Perlmutter is not a production resource

Perlmutter is not a production resource and usage is not charged against your allocation of time. While we will attempt to make the system available to users as much as possible, it is subject to unannounced and unexpected outages, reconfigurations, and periods of restricted access. Please visit the timeline page for more information about changes we've made in our recent upgrades.

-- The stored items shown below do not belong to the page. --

{"formula": "Cs2K2Zn4Sb3P", "sg": "Cm", "xc": "HSE06 hybrid DFT", "computed electronic band gap [eV]": 0.77}
{"formula": "TaMoN2", "sg": "Pmm2", "case": "Pmm2 order with 50% unlike pairs", "xc": "HSE06 hybrid DFT", "computed electronic band gap [eV]": 0.00}
{"formula": "C₁₄H₄Te₁₂", "sg": "P-1, No. 2", "case": "using the C₁₄H₄Se₁₂ cell parameters", "xc": "rVV10", "computed electronic band gap [eV]": 0.00}
{"formula": "BaCaBiBr", "sg": "R-3m", "case": "-4.5% uniaxial strain along [1-100]", "xc": "TPSSh", "computed electronic band gap [eV]": 2.24}
{"formula": "rutile GeO₂", "xc": "DFT (PBEsol)", "computed electronic band gap [eV]": 1.56, "expt.": "band gap 4.68 eV (rutile, 10 K, optical absorption)"}
{"formula": "MgVO₃", "sg": "R-3, No. 148", "case": "spin-paired calculation", "xc": "HSE06 hybrid DFT", "computed electronic band gap [eV]": 0.00}
{"formula": "In₂AlGa₂P₄As", "sg": "Cm, No. 8", "case": "-1.2% axial strain in the [100] direction", "xc": "HSE06 hybrid DFT", "computed electronic band gap [eV]": 1.96}
{"formula": "K₂NbCl₂Br₄", "sg": "C2/m, No. 12", "case": "at a pressure of 1.5 GPa", "xc": "DFT (PBEsol)", "computed electronic band gap [eV]": 0.00}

NERSC has automated monitoring that tracks failed nodes, so please only open tickets for node failures if the node consistently has poor performance relative to other nodes in the job or if the node repeatedly causes your jobs to fail.

New issues

  • Users will encounter problems linking CUDA math libraries (cufft.h, cusolver.h, etc.) with any CUDAToolkit. A temporary workaround is to prepend the $CPATH or the $CMAKE_PREFIX_PATH (if using CMake) to point to the math_libs folder (note: change the cuda compiler version to match your CUDAToolkit, below is what you need for cudatoolkit/21.9_11.4:

    • to prepend your CPATH:

      export CPATH=/opt/nvidia/hpc_sdk/Linux_x86_64/21.9/math_libs/include:$CPATH
      
    • to prepend your CMake path:

       export CMAKE_PREFIX_PATH=/opt/nvidia/hpc_sdk/Linux_x86_64/21.9/math_libs/11.4:$CMAKE_PREFIX_PATH
      
  • Spack on Perlmutter has gotten out-of-date with reference to the installed compilers and other PE components, and consequently mostly does not work at the moment. We're working to update the configuration.

Ongoing issues

  • MPI users may hit segmentation fault errors when trying to launch an MPI job with many ranks due to incorrect allocation of GPU memory. We provide more information and a suggested workaround.
  • Some users may see messages like -bash: /usr/common/usg/bin/nersc_host: No such file or directory when you login. This means you have outdated dotfiles that need to be updated. To stop this message, you can either delete this line from your dot files or check if NERSC_HOST is set before overwriting it. Please see our environment page for more details.
  • Known issues for Machine Learning applications
  • Nodes on Perlmutter currently do not get a constant hostid (IP address) response.
  • collabsu is not available. Please create a direct login with sshproxy to login into Perlmutter or switch to a collaboration account on Cori and then login to Perlmutter.

Be careful with NVIDIA Unified Memory to avoid crashing nodes

In your code, NVIDIA Unified Memory might look something like cudaMallocManaged. At the moment, we do not have the ability to control this kind of memory and keep it under a safe limit. Users who allocate a large pool of this kind of memory may end up crashing nodes if the UVM memory does not leave enough room for necessary system tools like our filesystem client. We expect a fix in early 2022. In the meantime, please keep the size of memory pools allocated via UVM relatively small. If you have questions about this, please contact us.

Cori

The Burst Buffer on Cori has a number of known issues, documented at Cori Burst Buffer.